What is data classification?

Completed

You've decided what data is sensitive for your organization. Now what? You must classify that data. Data classification is important because it allows you to distinguish between types of sensitive data. You then can prepare data for an appropriate level and method of protection.

Data classification is a basic way for organizations to determine and assign relative values to its data. It enables organizations to categorize stored data by sensitivity and business impact. This categorization helps determine the risks associated with the data. After classification is complete, organizations can manage data to reflect its value rather than treating all data the same way. Data classification supports a conscious, thoughtful approach. This approach enables organizations to implement optimizations that aren't possible if all data is assigned the same value.

Note

Data classification is a sorting and marking of your documents. Years ago, organizations typically stored important information in paper form. Those papers were stored in boxes or filing cabinets, with folders inside. Some might have had "Confidential" labels identifying sensitive content. After marking these folders, organizations often stored them at what they considered safe locations. Today, however, when you classify electronic forms, you mark them by adding metadata. This metadata specifies the data's classification and uses an appropriate technology to help protect the data.

Large organizations such as Microsoft, governments, and military entities have been using data classification for decades to manage their data's integrity.

Successful data classification requires a:

  • Broad awareness of an organization’s needs.
  • Thorough understanding of where an organization’s data assets are located.

Data exists in one of three basic states:

  • At rest
  • In process
  • In transit

All three states require unique technical solutions for data classification. However, you can apply the same data-classification principles to each. Data classified as confidential must stay confidential at rest, in process, and in transit. Classification and protection must never leave data considered sensitive.

Data also can be structured or unstructured. Typical classification processes for structured data, such as in databases and spreadsheets, are less complex and time-consuming to manage. Conversely, classification processes for unstructured data such as documents, source code, and email require more management. In most cases, organizations have more unstructured data than structured data. Regardless, it's important for organizations to manage sensitivity for all data. When properly implemented, data classification helps ensure sensitive or confidential data assets are managed with greater oversight. Data assets that are considered public or free to distribute, often require less oversight.
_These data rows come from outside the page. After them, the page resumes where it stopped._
Computed values

Q: What does r2SCAN-D4//ωB97X-D3(BJ) give for the gas-phase reaction e + BF$_{2}$Br → BFBr + F⁺ + 2e (remark: not checked against measurements)?
A: The thermochemical threshold at 0 K is 24.52 eV.

Q: What does ωB97M-V//ωB97X-D3(BJ) give for the reaction Co(CO)(NO)(PH$_{3}$)(g) + e⁻ → Co(CO)(PH$_{3}$)(g) + NO⁻(g) (remark: not checked against measurements; the double hybrid and the other functionals disagree; spin-contaminated)?
A: The thermochemical threshold at 0 K is 1.55 eV.

Q: What does PBE0-D3(BJ)//ωB97X-D3(BJ) give for the gas-phase dissociative electron attachment e⁻ + SnCl4(py) → SnCl3(py)⁻ (as loosely held pieces) + Cl (py: pyridine) (remark: not checked against measurements)?
A: The thermochemical threshold at 0 K is -0.23 eV.

Q: What does CCSD(T)//ωB97X-D3(BJ) give for the electron-induced cleavage of a free InH(OH$_{2}$) molecule into neutral InH, the H$_{2}$O⁺ fragment ion and 2 outgoing electrons (remark: not checked against measurements)?
A: The thermochemical threshold at 0 K is 12.78 eV.

Task: estimate the ωB97M-V//ωB97X-D3(BJ) result for neutral loss of NCO on electron ionization of gaseous WCl$_{5}$(NCO) (products: WCl$_{5}$⁺ + NCO + 2 e⁻) (remark: not checked against measurements).
Answer: thermochemical threshold at 0 K 11.15 eV

Q: What does B2GP-PLYP-D3(BJ)//ωB97X-D3(BJ) give for the gas-phase dissociative electron attachment e⁻ + SnCpCl3 → SnCl3 + Cp⁻ (remark: not checked against measurements)?
A: The thermochemical threshold at 0 K is 0.49 eV.

Task: estimate the CCSD(T)//ωB97X-D3(BJ) result for the gas-phase dissociative electron attachment e⁻ + BMe2(NMe3) → BMe(NMe3) + CH3⁻ (remark: not checked against measurements).
Answer: thermochemical threshold at 0 K 3.56 eV

Task: estimate the ωB97M-V//ωB97X-D3(BJ) result for the reaction ZnBr$_{2}$(g) + e⁻ → ZnBr⁻(g) + Br(g) (remark: not checked against measurements).
Answer: thermochemical threshold at 0 K 1.54 eV

Task: estimate the ωB97M-V//ωB97X-D3(BJ) result for the gas-phase dissociative ionization e⁻ + RuCl(OH) → RuCl⁺ + OH + 2 e⁻ (remark: not checked against measurements).
Answer: thermochemical threshold at 0 K 11.93 eV

Q: What does CCSD(T)//ωB97X-D3(BJ) give for the gas-phase dissociative electron attachment e⁻ + SeMe(vinyl) → SeMe + C2H3⁻ (remark: not checked against measurements)?
A: The thermochemical threshold at 0 K is 2.45 eV.

Q: What does ωB97M-V//ωB97X-D3(BJ) give for the gas-phase dissociative ionization e⁻ + CBr2I → CBrI + Br⁺ + 2 e⁻ (remark: not checked against measurements)?
A: The thermochemical threshold at 0 K is 14.07 eV.

Q: What does ωB97M-V//ωB97X-D3(BJ) give for the gas-phase dissociative electron attachment e⁻ + Me2O → CH2OMe + H⁻ (parent molecule: dimethyl ether) (remark: not checked against measurements)?
A: The thermochemical threshold at 0 K is 3.28 eV.

Q: What does PBE0-D3(BJ)//ωB97X-D3(BJ) give for the gas-phase ion-pair formation e⁻ + Nb(NtBu)F → Nb(NtBu)⁺ + F⁻ + e⁻ (remark: not checked against measurements)?
A: The thermochemical threshold at 0 K is 9.06 eV.

Task: estimate the CCSD(T)//ωB97X-D3(BJ) result for the reaction CoI(CO)(g) + e⁻ → Co(CO)⁻(g) + I(g) (remark: not checked against measurements).
Answer: thermochemical threshold at 0 K 2.44 eV

Q: What does PBE0-D3(BJ)//ωB97X-D3(BJ) give for the gas-phase dissociative electron attachment e⁻ + Ru(allyl)2(CO) → Ru(allyl)(CO) + allyl⁻ (remark: not checked against measurements)?
A: The thermochemical threshold at 0 K is 2.38 eV.

Task: estimate the B2GP-PLYP-D3(BJ)//ωB97X-D3(BJ) result for the gas-phase dissociative electron attachment e⁻ + SnMe3(NH2) → SnMe3⁻ + NH2 (remark: not checked against measurements).
Answer: thermochemical threshold at 0 K 1.71 eV

Q: What does PBE0-D3(BJ)//ωB97X-D3(BJ) give for the gas-phase ion-pair formation e⁻ + ZrF(OH)3 → Zr(OH)3⁺ + F⁻ + e⁻ (remark: not checked against measurements)?
A: The thermochemical threshold at 0 K is 9.65 eV.

Task: estimate the B2GP-PLYP-D3(BJ)//ωB97X-D3(BJ) result for the gas-phase dissociative electron attachment e⁻ + BH2(NHMe) → BH(NHMe)⁻ + H (remark: not checked against measurements).
Answer: thermochemical threshold at 0 K 4.60 eV

Task: estimate the ωB97M-V//ωB97X-D3(BJ) result for the gas-phase dissociative ionization e⁻ + InMe3(NCMe) → InMe2(NCMe)⁺ + CH3 + 2 e⁻ (NCMe: acetonitrile) (remark: not checked against measurements).
Answer: thermochemical threshold at 0 K 7.61 eV

Q: What does r2SCAN-D4//ωB97X-D3(BJ) give for the gas-phase dissociative ionization e⁻ + ScH(OMe)2 → ScH(OMe) + OCH3⁺ (rearranged) + 2 e⁻ (remark: not checked against measurements)?
A: The thermochemical threshold at 0 K is 12.30 eV.

Q: What does ωB97M-V//ωB97X-D3(BJ) give for the gas-phase reaction e + Si(O)H$_{2}$ → SiH$_{2}$ + O⁺ + 2e (remark: not checked against measurements)?
A: The thermochemical threshold at 0 K is 19.98 eV.

Q: What does PBE0-D3(BJ)//ωB97X-D3(BJ) give for the gas-phase dissociative ionization e⁻ + InMe(iPr) → InMe + iPr⁺ + 2 e⁻ (remark: not checked against measurements)?
A: The thermochemical threshold at 0 K is 8.07 eV.

Q: What does PBE0-D3(BJ)//ωB97X-D3(BJ) give for the gas-phase dissociative electron attachment e⁻ + Re(OH)2 → Re(OH) + OH⁻ (remark: not checked against measurements; a ground state's spin is unsure)?
A: The thermochemical threshold at 0 K is 2.95 eV.

Task: estimate the PBE0-D3(BJ)//ωB97X-D3(BJ) result for the gas-phase dissociative ionization e⁻ + BH(OEt) → B(OEt)⁺ + H + 2 e⁻ (remark: not checked against measurements).
Answer: thermochemical threshold at 0 K 11.10 eV

Q: What does PBE0-D3(BJ)//ωB97X-D3(BJ) give for the gas-phase reaction e + SnClBr$_{3}$ → SnBr$_{3}$ + Cl⁺ + 2e (remark: not checked against measurements)?
A: The thermochemical threshold at 0 K is 16.37 eV.

Q: What does r2SCAN-D4//ωB97X-D3(BJ) give for dissociative electron attachment to gas-phase InH$_{2}$(NiPr$_{2}$) producing InH$_{2}$⁻ and NiPr$_{2}$ (remark: not checked against measurements)?
A: The thermochemical threshold at 0 K is 1.10 eV.

Q: What does r2SCAN-D4//ωB97X-D3(BJ) give for the gas-phase ion-pair formation e⁻ + Zn(CH2tBu)Cl → ZnCl⁻ + CH2tBu⁺ (rearranged) + e⁻ (remark: not checked against measurements)?
A: The thermochemical threshold at 0 K is 7.33 eV.

Task: estimate the CCSD(T)//ωB97X-D3(BJ) result for the Pd⁺ + H + 2e⁻ channel of gas-phase PdH electron ionization (remark: not checked against measurements; includes a large, rough spin-orbit shift).
Answer: thermochemical threshold at 0 K 10.57 eV

Task: estimate the CCSD(T)//ωB97X-D3(BJ) result for the gas-phase reaction e + PH$_{2}$Br → PHBr + H⁺ + 2e (remark: not checked against measurements).
Answer: thermochemical threshold at 0 K 16.86 eV

Task: estimate the r2SCAN-D4//ωB97X-D3(BJ) result for the gas-phase dissociative electron attachment e⁻ + TaCl4(OMe) → TaCl4⁻ + OCH3 (remark: not checked against measurements; a ground state's spin is unsure).
Answer: thermochemical threshold at 0 K 2.32 eV

Q: What does CCSD(T)//ωB97X-D3(BJ) give for the gas-phase dissociative electron attachment e⁻ + IrS → Ir + S⁻ (remark: not checked against measurements; some of this molecule's thresholds have a large triples correction; includes a large, rough spin-orbit shift)?
A: The thermochemical threshold at 0 K is 2.19 eV.

Q: What does r2SCAN-D4//ωB97X-D3(BJ) give for the electron-induced cleavage of a free Te(NH$_{2}$)$_{2}$ molecule into neutral Te(NH$_{2}$), the NH$_{2}$⁺ fragment ion and 2 outgoing electrons (remark: not checked against measurements)?
A: The thermochemical threshold at 0 K is 13.21 eV.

Data classification and compliance

Data classification adds metadata to your documents and prepares data for protection. However, it also aids in compliance, privacy, and data governance. For example, marking data as confidential doesn’t only identify it for protection. It also lets other parties know how to manage that data. When an employee sends data via email, and classifies it as sensitive or confidential, the email recipient should treat the received data appropriately. Data-protection regulations, such as the GDPR, specify methods and best practices for treating, accessing, storing, using, and destroying sensitive data.
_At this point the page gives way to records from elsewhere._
First-principles data

An atomically thin sheet of HfPtS₆Sn was studied in r²SCAN, where its lattice parameter a equals 6.233 Å and its geometric thickness (center to center of the outermost atoms) equals 2.823 Å.
Fe₂Ir₉Ni in #123 was studied in r²SCAN, where its lattice parameter a equals 3.759 Å and its unit cell dimension c equals 11.31 Å.
Within r²SCAN, a niobium-for-hafnium substitution (Nb_Hf) in AsHf₂Ni₉ in #123 (1 out of 8) is found to have a lattice parameter a of 3.654 Å, a unit cell dimension c of 10.86 Å, an average of the 12 shortest interatomic distances from the doping site of 2.563 Å and a volume change per atom of -0.310 %.
AlB2-type molybdenum diboride was studied in r²SCAN, where its lattice parameter a equals 3.019 Å and its unit cell dimension c equals 3.320 Å. In experiments on MoB2 (P6/mmm), a = 3.05, c = 3.113 Å (AlB2 type, high-temperature form).
InNSc₂Y in #10 was studied in r²SCAN, where its lattice parameter a equals 4.503 Å, its lattice parameter b equals 4.503 Å and its unit cell dimension c equals 4.749 Å.
Within r²SCAN, a cadmium-for-manganese substitution (Cd_Mn) in L12 GeMn₃ in #221 (1 out of 24) is found to have a lattice parameter a of 3.802 Å, an average of the 12 shortest interatomic distances from the doping site of 2.765 Å and a volume change per atom of 1.353 %.
Within r²SCAN, a cobalt-for-nickel substitution (Co_Ni) (site 1 of 4) in InNi₂Sn in #25 (1 out of 12) is found to have a lattice parameter a of 4.370 Å, a lattice parameter b of 5.168 Å, a unit cell dimension c of 9.012 Å, an average of the 10 shortest interatomic distances from the doping site of 2.611 Å and a volume change per atom of -0.137 %.
A zirconium-for-scandium substitution (Zr_Sc) in Pt₃RhSc₃ in #148 (8.33% Zr substitution) was studied in r²SCAN, where its lattice parameter a equals 12.24 Å, its unit cell dimension c equals 5.553 Å, its average of the 8 shortest interatomic distances from the doping site equals 2.783 Å and its volume change per atom equals 0.501 %.
Within HSE06, a nitrogen-for-oxygen substitution (N_O) (site 1 of 3) in AlHfNbO₆ in #102 (4.17% N substitution) is found to have a lattice parameter a of 4.661 Å, a unit cell dimension c of 9.135 Å, an average of the 3 shortest interatomic distances from the doping site of 2.074 Å and a volume change per atom of 0.426 %.
Cl substituting for Br (site 1 of 2) in KTlPb2Br6 in R3 (1 in 18) was studied in HSE06, where its lattice parameter a equals 8.098 Å, its unit cell dimension c equals 20.62 Å, its average of the 4 shortest interatomic distances from the doping site equals 3.103 Å and its volume change per atom equals -0.729 %.
A tin-for-antimony substitution (Sn_Sb) in AuInNi₂Sb in #156 (1 out of 6) was studied in r²SCAN, where its lattice parameter a equals 4.255 Å, its unit cell dimension c equals 5.409 Å, its average of the 6 shortest interatomic distances from the doping site equals 2.576 Å and its volume change per atom equals -0.140 %.
A chlorine-for-selenium substitution (Cl_Se) in Bi₃S₃Se in #11 (1 out of 4) was studied in PBEsol, where its lattice parameter a equals 9.087 Å, its lattice parameter b equals 3.828 Å, its unit cell dimension c equals 11.27 Å, its average of the 6 shortest interatomic distances from the doping site equals 3.112 Å and its volume change per atom equals -0.173 %.
Within r²SCAN, a silver-for-indium substitution (Ag_In) in In₂LaMgZn in #119 (1 out of 10) is found to have a lattice parameter a of 4.526 Å, a unit cell dimension c of 11.98 Å, an average of the 5 shortest interatomic distances from the doping site of 2.667 Å and a volume change per atom of -0.873 %.
A gallium-for-iridium substitution (Ga_Ir) in A15 IrMo₃ (1 out of 8) was studied in r²SCAN, where its lattice parameter a equals 4.964 Å, its average of the 12 shortest interatomic distances from the doping site equals 2.750 Å and its volume change per atom equals -0.229 %.
Within r²SCAN, a zinc-for-mercury substitution (Zn_Hg) in stannite-type Cu₂HgSnTe₄ (1 out of 4) is found to have a lattice parameter a of 6.229 Å, a unit cell dimension c of 12.33 Å, an average of the 4 shortest interatomic distances from the doping site of 2.691 Å and a volume change per atom of -1.302 %.
A mercury-for-gallium substitution (Hg_Ga) in CdGaNO in #29 (1 out of 8) was studied in r²SCAN, where its lattice parameter a equals 5.825 Å, its lattice parameter b equals 6.956 Å, its unit cell dimension c equals 5.462 Å, its average of the 4 shortest interatomic distances from the doping site equals 2.242 Å and its volume change per atom equals 3.075 %.
An oxygen-for-nitrogen substitution (O_N) (next to 4 In and 2 Sc) in In₃N₈Sc₄Y in #10 (1 out of 16) was studied in r²SCAN, where its lattice parameter a equals 7.943 Å, its lattice parameter b equals 3.275 Å, its unit cell dimension c equals 8.029 Å, its average of the 6 shortest interatomic distances from the doping site equals 2.359 Å and its volume change per atom equals -0.065 %.
Within r²SCAN, an arsenic-for-selenium substitution (As_Se) (next to 4 Mg) in HgMg₂Se₅Zn₂ in #119 (1 out of 25) is found to have a lattice parameter a of 4.134 Å, a unit cell dimension c of 29.78 Å, an average of the 4 shortest interatomic distances from the doping site of 2.563 Å and a volume change per atom of 0.162 %.
Within r²SCAN+D3(BJ), InBi2Te4 in R-3m is found to have a lattice parameter a of 4.374 Å, a unit cell dimension c of 42.06 Å, a crystal density of 7.457 g/cm3, an average nearest-neighbor distance of 3.072 Å and an avg. interlayer spacing of 14.02 Å.
Within r²SCAN, MnPPd in #157 is found to have a lattice parameter a of 6.153 Å and a unit cell dimension c of 3.723 Å.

It's also important to remember that relevant regulatory and industry-specific rules might mandate data-classification types. These rules might require you to classify different data attributes. For example, the Cloud Security Alliance requires that data and data objects must include data type, jurisdiction of origin and domicile, context, legal constraints, and sensitivity.

As discussed, the importance of data classification varies across several layers. Therefore, it's important that people who manage data understand data classification and how it differs from data protection. Organizations must raise awareness about data classification with respect to data governance and not just data protection. Usually, data protection results from data classification. However, protected data must be accessible to people who need it. Those people then must understand how to manage protected data based on how it's classified, not how it's protected.